Disentangled variational auto-encoder for multimodal fusion performance analysis in multimodal sentiment analysis

Abstract

Multimodal Sentiment Analysis (MSA) holds extensive applicability owing to its capacity to analyze and interpret users' emotions, feelings, and perspectives by integrating complementary information from multiple modalities. However, inefficient and unbalanced cross-modal information fusion substantially undermines the accuracy and reliability of MSA models. Consequently, a critical challenge in the field now lies in effectively assessing the information integration capabilities of these models to ensure balanced and equitable processing of multimodal data. In this paper, a Disentanglement-based Variable Auto-Encoder (DVAE) is proposed for systematically assessing fusion performance and investigating the factors that facilitate multimodal fusion.
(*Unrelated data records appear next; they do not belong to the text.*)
{"compound": "the gas-phase reaction Hf(CH3O)(MeCp)2(CH3) + Si(NH2)4 → Hf(NHSi(NH2)3)(CH3O)(MeCp)2 + CH4", "system": "second reactant: a molecular model of an amino group; surface modeled: silicon nitride", "method": "PW6B95-D3(BJ)//ωB97X-D3(BJ)", "remark": "not checked against measurements", "reaction enthalpy at 298 K [kJ/mol]": -106.0}
{"compound": "5-layer stack of H-MoTe2 in AbA BcB AbA BcB AbA stacking", "system": "atomic planes listed from the bottom, A/B/C for anions and a/b/c for cations", "method": "DFT-LDA", "remark": "not checked against measurements", "spacing between the facing atomic planes of layers 1 and 2 (from the bottom) [Å]": 3.331, "spacing between the facing atomic planes of layers 2 and 3 (from the bottom) [Å]": 3.343, "spacing between the facing atomic planes of layers 3 and 4 (from the bottom) [Å]": 3.343, "spacing between the facing atomic planes of layers 4 and 5 (from the bottom) [Å]": 3.331}
{"compound": "Al1 Lu1 Si1", "space_group": "Cmcm", "system": "r2SCAN cell and atomic positions, with b > c > a", "method": "LAK + Boltzmann transport with a constant mean free path", "remark": "the same calculation in r2SCAN missed its lab check; the mean Hall coefficient's sign depends on the scattering that is assumed; so anisotropic that a polycrystal's value can lie far from the mean", "ordinary weak-field Hall coefficient at 295 K (negative if electron-like) (field along a) [×10⁻¹⁰ m³/C]": 0.238, "ordinary weak-field Hall coefficient at 295 K (negative if electron-like) (field along b) [×10⁻¹⁰ m³/C]": -0.605, "ordinary weak-field Hall coefficient at 295 K (negative if electron-like) (field along c) [×10⁻¹⁰ m³/C]": 5.24, "ordinary weak-field Hall coefficient at 295 K (negative if electron-like) (averaged over directions) [×10⁻¹⁰ m³/C]": 1.62}
{"compound": "m-HfO2", "system": "P_O, O site in a shell of 4 Hf, mean radius 2.20 Å, charge states +4 and +3 with net moments of 1 μB and 0 μB respectively", "method": "HISS", "remark": "it has rearranged away from the named sites; one charge is never the lowest (negative U); an unsure charge correction; such values missed their lab check", "vertical emission energy if radiative (electron capture at charge +4) [eV]": 3.30, "vertical photoionization energy (electron release from charge +3) [eV]": 5.37}
{"compound": "gas-phase dissociative electron attachment e⁻ + Hguan → CH3CHNC(N(CH3)2)NHCH(CH3)2⁻ + CH3", "system": "parent molecule: N,N'-diisopropyl-N'',N''-dimethylguanidine", "method": "PBE0-D3(BJ)//ωB97X-D3(BJ)", "remark": "not checked against measurements", "thermochemical threshold energy at 0 K [eV]": 3.14}
{"compound": "amorphous In-Ga-Zn oxide (In:Ga:Zn = 2:1:2)", "system": "O atom (bonded to 2 In and 2 Zn; 3.61 Å from the defect) at an O vacancy (charge 0; the missing O was bonded to 3 In; nearest metals In at 1.8 Å, In at 1.9 Å, In at 2.5 Å, In at 3.2 Å and Zn at 3.5 Å)", "method": "HSE06 on r2SCAN geometries", "remark": "such values missed their lab check; a learned potential made the glass", "quadrupole coupling C_Q of ¹⁷O [MHz]": 2.96}
{"compound": "adsorbed AlCl3 on amorphous Al2O3 at an OH coverage of 7.2 groups per nm²", "system": "molecular adsorption, coverage 0.90 nm⁻²", "method": "rev-vdW-DF2//r2SCAN+rVV10", "remark": "not checked against measurements; one small patch, and a learned potential made the glass; counts from the monomer, though the vapour can be largely dimers; the surface is metastable, as it has a lower form; a bond of the surface opens", "adsorption energy (negative if bound) [eV]": -2.41}
{"compound": "gaseous Ni(EtCp)H", "system": "name: (ethylcyclopentadienyl)hydridonickel", "method": "ωB97M-V//ωB97X-D3(BJ)", "change in the anion's energy on relaxing from the neutral's geometry [eV]": -0.15}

Specifically, a distribution constraint module is presented to decouple the fusion matrices and generate multiple low-dimensional and trustworthy disentangled latent vectors that adhere to the authentic unimodal input distribution. In addition, a combined loss term is modified to effectively balance inductive bias, signal reconstruction, and distribution constraint items to facilitate the optimization of neural network weights and parameters. Utilizing the proposed evaluation method, we can evaluate the fusion performance of multimodal models by contrasting the classification degradation ratio derived from disentangled hidden representations and joint representations. Experiments conducted with eight state-of-the-art multimodal fusion methods on the CMU-MOSEI and CMU-MOSEI benchmark datasets demonstrate that DVAE is capable of effectively evaluating the effects of multimodal fusion. Moreover, the comparative experimental results indicate that the equalizing effect among various advanced mechanisms in multimodal sentiment analysis, as well as the single-peak characteristic of the ground label distribution, both contribute significantly to multimodal data fusion.